Marty Stuart Is Still Walking A Defiant Line


This appered in the Chicago Tribune - January 13, 2006

Risk is routine for Marty Stuart, so when he plays with Otis Clay at the Old Town School of Folk Music this weekend, he'll be right at home--even though he's never played with Clay or at Old Town before.

The pairing of a Nashville maverick and a soul-music veteran might seem unlikely, but not in the world of Robbie Fulks--who booked Stuart and Clay as part of his adventurous "Secret Country" series at Old Town--or for Stuart himself, who has devoted his career to embracing the unconventional.

"When I was a boy, there was a little 1400-watt radio station in my home town [in Philadelphia, Mississippi, during the '50s and '60s] that would sign on with country music, play an hour of gospel at noon, devote the afternoon to Top 40 and rock 'n' roll, and late afternoon to soul, then sign off with easy listening," he says. "I was getting blasted by New Orleans music, Delta music, Memphis music and Nashville songs, and so I was at a perfect spot for the beacon to hit me, from all directions. That followed me into my professional life."

Stuart's thrilled to share a stage with Clay. "I've never met Otis, but I like his work," Stuart says. "We're both livin', breathin' human beings who play music, so we've got a lot to talk about. I love unlikely pairings. When I played with Lester Flatt, we played shows with Chick Corea and Stanley Clarke. If the audience is open to it, it could be magic."

In a career that has taken him from childhood mandolin-playing prodigy to sideman for Flatt and Johnny Cash to a solo career that has encompassed everything from mainstream country to neo-traditional bluegrass and a collaboration with the Staple Singers, Stuart has discovered that the path least taken is usually the most rewarding.

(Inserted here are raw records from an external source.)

Relaxed surfaces of KPbAs (Pnma)

Miller indices refer to the conventional cell with roughly a = 8.0 Å, b = 4.4 Å, c = 11.4 Å. A slab's termination, or an adsorbate's site, needn't be the most stable one. Unless it was free, the lattice is the bulk crystal's, which may come from another functional.

A (001) slab (4 As, 4 K and 4 Pb atoms), relaxed in r2SCAN+rVV10:
12
Lattice="4.4053 0 0 0 7.8754 0 0 0 24.1935" pbc="T T F"
Pb 1.101 3.767 7.696
K 3.304 6.852 7.852
As 3.304 2.187 8.523
As 1.101 5.688 9.966
Pb 3.304 4.062 10.716
K 1.101 1.07 10.775
K 1.101 5.007 13.419
Pb 3.304 0.124 13.478
As 1.101 1.75 14.227
As 3.304 6.124 15.67
K 3.304 2.915 16.342
Pb 1.101 7.705 16.497

A (101) slab (8 As, 8 K and 8 Pb atoms), relaxed in r2SCAN+rVV10:
24
Lattice="4.4053 0 0 0 13.7601 0 0 0 28.4079" pbc="T T F"
K 1.101 1.654 8.283
As 3.304 11.021 9.201
K 1.101 8.618 9.412
As 3.304 2.949 10.112
Pb 3.304 5.783 10.085
Pb 1.101 12.505 10.168
Pb 1.101 3.323 11.886
As 1.101 6.207 11.862
Pb 3.304 10.221 11.986
K 3.304 0.457 12.513
As 1.101 11.74 12.971
K 3.304 5.209 14.137
K 1.101 8.551 14.271
As 3.304 2.02 15.437
K 1.101 13.304 15.895
Pb 1.101 3.539 16.422
As 3.304 7.553 16.546
Pb 3.304 10.437 16.522
Pb 3.304 1.255 18.24
Pb 1.101 7.977 18.323
As 1.101 10.811 18.296
K 3.304 5.142 18.996
As 1.101 2.739 19.207
K 3.304 12.106 20.125

A (103) slab (16 As, 16 K and 16 Pb atoms), relaxed in r2SCAN+rVV10:
48
Lattice="4.4053 0 0 0 26.1824 0 0 0 28.6111" pbc="T T F"
Pb 3.304 10.22 7.881
As 3.304 21.427 7.943
Pb 1.101 23.188 7.896
K 3.304 4.676 8.456
As 3.304 7.668 9.248
K 1.101 19.445 9.223
As 1.101 11.358 9.313
K 3.304 25.701 9.286
K 1.101 14.476 10.06
Pb 1.101 8.812 10.573
Pb 3.304 22.057 10.741
As 1.101 23.865 10.813
As 3.304 2.339 10.993
Pb 1.101 4.16 11.141
Pb 3.304 17.305 11.234
K 3.304 11.425 11.779
As 3.304 14.714 12.507
K 3.304 6.86 12.577
As 1.101 18.496 12.562
K 1.101 0.366 12.683
K 1.101 21.761 13.529
Pb 3.304 2.977 13.865
As 1.101 4.758 13.933
Pb 1.101 15.891 13.88
As 3.304 9.455 14.678
Pb 1.101 11.237 14.746
Pb 3.304 24.505 14.731
K 3.304 18.634 15.082
K 3.304 13.848 15.928
K 1.101 7.353 16.034
As 3.304 21.899 16.049
As 1.101 25.682 16.104
K 1.101 2.788 16.832
Pb 1.101 23.091 17.377
Pb 3.304 10.053 17.47
As 1.101 11.874 17.618
As 3.304 16.531 17.799
Pb 1.101 18.338 17.87
Pb 3.304 5.401 18.038
K 3.304 25.919 18.551
As 3.304 2.855 19.298
K 1.101 14.694 19.325
As 1.101 6.545 19.363
K 3.304 20.95 19.388
K 1.101 9.538 20.156
Pb 1.101 3.993 20.73
Pb 3.304 17.208 20.715
As 1.101 18.969 20.668

A (210) slab (16 As, 16 K and 16 Pb atoms), relaxed in r2SCAN+rVV10:
48
Lattice="11.2836 0 0 0 11.8173 0 0 0 25.9621" pbc="T T F"
Pb 10.275 0.213 7.332
Pb 6.65 6.122 7.332
As 10.491 2.829 8.136
As 6.434 8.738 8.136
K 7.17 2.437 8.448
K 9.755 8.346 8.448
K 1.639 5.025 8.561
K 4.002 10.933 8.561
As 5.01 4.907 9.082
As 0.632 10.816 9.082
Pb 1.455 1.613 9.484
Pb 4.187 7.522 9.484
Pb 9.834 3.454 10.833
Pb 7.091 9.363 10.833
As 6.302 0.268 10.869
As 10.623 6.176 10.869
K 7.128 5.842 11.41
K 9.797 11.751 11.41
K 4.212 2.76 11.47
K 1.43 8.669 11.47
As 0.787 2.285 12.186
As 4.854 8.193 12.186
Pb 1.509 5.013 12.415
Pb 4.133 10.922 12.415
Pb 7.151 0.896 13.547
Pb 9.774 6.804 13.547
As 6.429 3.624 13.776
As 10.496 9.533 13.776
K 9.853 3.149 14.492
K 7.072 9.057 14.492
K 1.487 0.067 14.552
K 4.155 5.975 14.552
Pb 4.192 2.455 15.129
As 0.66 5.641 15.093
Pb 1.449 8.363 15.129
As 4.981 11.55 15.093
Pb 7.097 4.296 16.478
Pb 9.829 10.205 16.478
As 10.652 1.001 16.88
As 6.274 6.91 16.88
K 7.281 0.884 17.402
K 9.644 6.793 17.402
K 1.528 3.472 17.514
K 4.113 9.38 17.514
As 4.849 3.08 17.826
As 0.792 8.988 17.826
Pb 4.633 5.696 18.63
Pb 1.008 11.604 18.63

He learned from the best. Cash was his longtime friend and mentor, and onetime father-in-law. "He was fearless," Stuart says. "There may not be anyone but him into a record, but he would make it anyhow. In the '60s, he got in his mind that it would interesting to make a record in which he'd take a tape recorder and play tour guide while stoned walking through the Grand Canyon. He was out of his mind [on drugs] at the time, but he also saw something beautiful there, and he had to do it. He did do it. It's not like he had a choice. That's the way I feel about the things I'm doing lately."

Stuart is in the midst of releasing three albums on his newly formed label, Superlatone. They include a collection of gospel songs, Souls' Chapel; a bluegrass concert recording, Marty Stuart and His Fabulous Superlatives Live at the Ryman; and Badlands, a series of songs about Native Americans in the tradition of Cash's brilliant 1964 protest album, Bitter Tears.

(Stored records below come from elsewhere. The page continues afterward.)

N 0.002 2.947 20.315
N 2.555 2.947 20.315
N 5.107 2.947 20.315
N 1.278 5.157 20.315
N 3.831 5.157 20.315
N 0.002 7.368 20.315
B 5.106 -2.947 20.837
B 1.278 -0.737 20.837
B 3.83 -0.737 20.837
B 6.383 -0.737 20.837
B 0.002 1.474 20.837
B 2.554 1.474 20.837
B 5.106 1.474 20.837
B 1.278 3.684 20.837
B 3.83 3.684 20.837
B 6.383 3.684 20.837
B 0.002 5.895 20.837
B 2.554 5.895 20.837
N 5.105 -2.946 22.398
N 1.276 -0.736 22.398
N 3.829 -0.736 22.398
N 6.381 -0.736 22.398
N 0 1.475 22.398
N 2.552 1.475 22.398
N 5.105 1.475 22.398
N 1.276 3.685 22.398
N 3.829 3.685 22.398
N 6.381 3.685 22.398
N 0 5.896 22.398
N 2.552 5.896 22.398
B 3.828 -2.209 22.918
B 6.38 -2.209 22.918
B -0.001 0.001 22.918
B 2.552 0.001 22.918
B 5.104 0.001 22.918
B 1.276 2.212 22.918
B 3.828 2.212 22.918
B 6.38 2.212 22.918
B -0.001 4.422 22.918
B 2.552 4.422 22.918
B 5.104 4.422 22.918
B 1.276 6.633 22.918
N 7.655 -4.419 24.481
N 3.826 -2.208 24.481
N 6.379 -2.208 24.481
N 2.55 0.002 24.481
N 5.103 0.002 24.481
N 7.655 0.002 24.481
N 1.274 2.213 24.481
N 3.826 2.213 24.481
N 6.379 2.213 24.481
N 2.55 4.423 24.481
N 5.103 4.423 24.481
N 1.274 6.634 24.481
B 6.378 -3.681 25.003
B 2.55 -1.471 25.003
B 5.102 -1.471 25.003
B 7.654 -1.471 25.003
B 1.273 0.739 25.003
B 3.826 0.739 25.003
B 6.378 0.739 25.003
B 2.55 2.95 25.003
B 5.102 2.95 25.003
B 7.654 2.95 25.003
B 1.273 5.16 25.003
B 3.826 5.16 25.003
N 6.376 -3.68 26.581
N 2.548 -1.47 26.581
N 5.1 -1.47 26.581
N 7.653 -1.47 26.581
N 1.272 0.741 26.581
N 3.824 0.741 26.581
N 6.376 0.741 26.581
N 2.548 2.951 26.581
N 5.1 2.951 26.581
N 7.653 2.951 26.581
N 1.272 5.161 26.581
N 3.824 5.161 26.581
B 7.652 -4.417 27.101
B 3.824 -2.206 27.101
B 6.376 -2.206 27.101
B 2.547 0.004 27.101
B 5.1 0.004 27.101
B 7.652 0.004 27.101
B 1.271 2.215 27.101
B 3.824 2.214 27.101
B 6.376 2.214 27.101
B 2.547 4.425 27.101
B 5.1 4.425 27.101
B 1.271 6.635 27.101
N 7.65 -4.416 28.668
N 3.822 -2.205 28.667
N 6.374 -2.205 28.668
N 2.545 0.005 28.667
N 5.098 0.005 28.667
N 7.651 0.005 28.668
N 1.269 2.216 28.668
N 3.822 2.216 28.668
N 6.374 2.215 28.668
N 2.546 4.426 28.668
N 5.098 4.426 28.668
N 1.269 6.636 28.668
B 5.097 -2.942 29.182
B 7.65 -2.942 29.183
B 1.269 -0.732 29.183
B 3.821 -0.731 29.182
B 6.374 -0.731 29.182
B 2.545 1.479 29.183
B 5.098 1.479 29.183
B 7.65 1.479 29.183
B 1.269 3.69 29.183
B 3.822 3.689 29.183
B 6.374 3.689 29.183
B 2.545 5.9 29.183
N 5.096 -2.941 30.753
N 7.648 -2.941 30.753
N 1.267 -0.731 30.753
N 3.819 -0.73 30.752
N 6.372 -0.73 30.752
N 2.543 1.48 30.753
N 5.096 1.48 30.753
N 7.648 1.48 30.753
N 1.268 3.691 30.753
N 3.82 3.69 30.753
N 6.372 3.69 30.753
N 2.544 5.901 30.753
B 6.371 -3.678 31.266
B 2.543 -1.467 31.266
B 5.094 -1.467 31.265
B 7.648 -1.467 31.266
B 1.267 0.743 31.266
B 3.819 0.744 31.266
B 6.372 0.743 31.266
B 2.543 2.954 31.266
B 5.096 2.954 31.266
B 7.648 2.953 31.266
B 1.267 5.164 31.266
B 3.819 5.164 31.266
N 6.369 -3.677 32.838
N 2.541 -1.466 32.839
N 5.092 -1.465 32.836
N 7.646 -1.465 32.838
N 1.265 0.744 32.839
N 3.817 0.745 32.839
N 6.37 0.744 32.839
N 2.542 2.956 32.839
N 5.094 2.954 32.84
N 7.646 2.954 32.839
N 1.266 5.165 32.84
N 3.818 5.165 32.84
B 7.645 -4.414 33.349
B 3.817 -2.203 33.349
B 6.366 -2.201 33.345
B 2.541 0.008 33.349
B 5.093 0.008 33.349
B 1.265 2.219 33.349
B 7.646 0.008 33.351
B 3.818 2.219 33.35
B 6.37 2.217 33.352
B 2.542 4.429 33.352
B 5.094 4.428 33.351
B 1.265 6.639 33.351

Stuart has had a two-decade-plus relationship with the Native American community, since touring with Cash's band in the `80s, which frequently played on reservations.

"I remember playing a show at the St. Francis Mission [in Kettle Falls, Washington] and John played a song from Bitter Tears called `As Long as the Grass Shall Grow,'" Stuart says. "It talks about the treaty that was agreed upon, smoked upon, shook hands upon, and the words in the treaty were that the agreement would last as long as the grass shall grow, as long as the moon shall rise. Of course, the minute the ink dried, the treaty was broken. It's a powerful song. And there was an elder in the tribe, and he started from the back of the auditorium and walked slowly to the front as the song ended. John just kept playing, vamping on the chord until the elder reached the stage. And the elder just raised his fist in the air and started crying. And from that moment on, I was in. I got the picture. It melted me."

Badlands is his tribute to that community, a social history, political statement and bold piece of storytelling: "Do I think `Badlands' is going to save a culture and sell 10 million records? No. But do I think that's one of the records that I'll be proudest of? Yeah."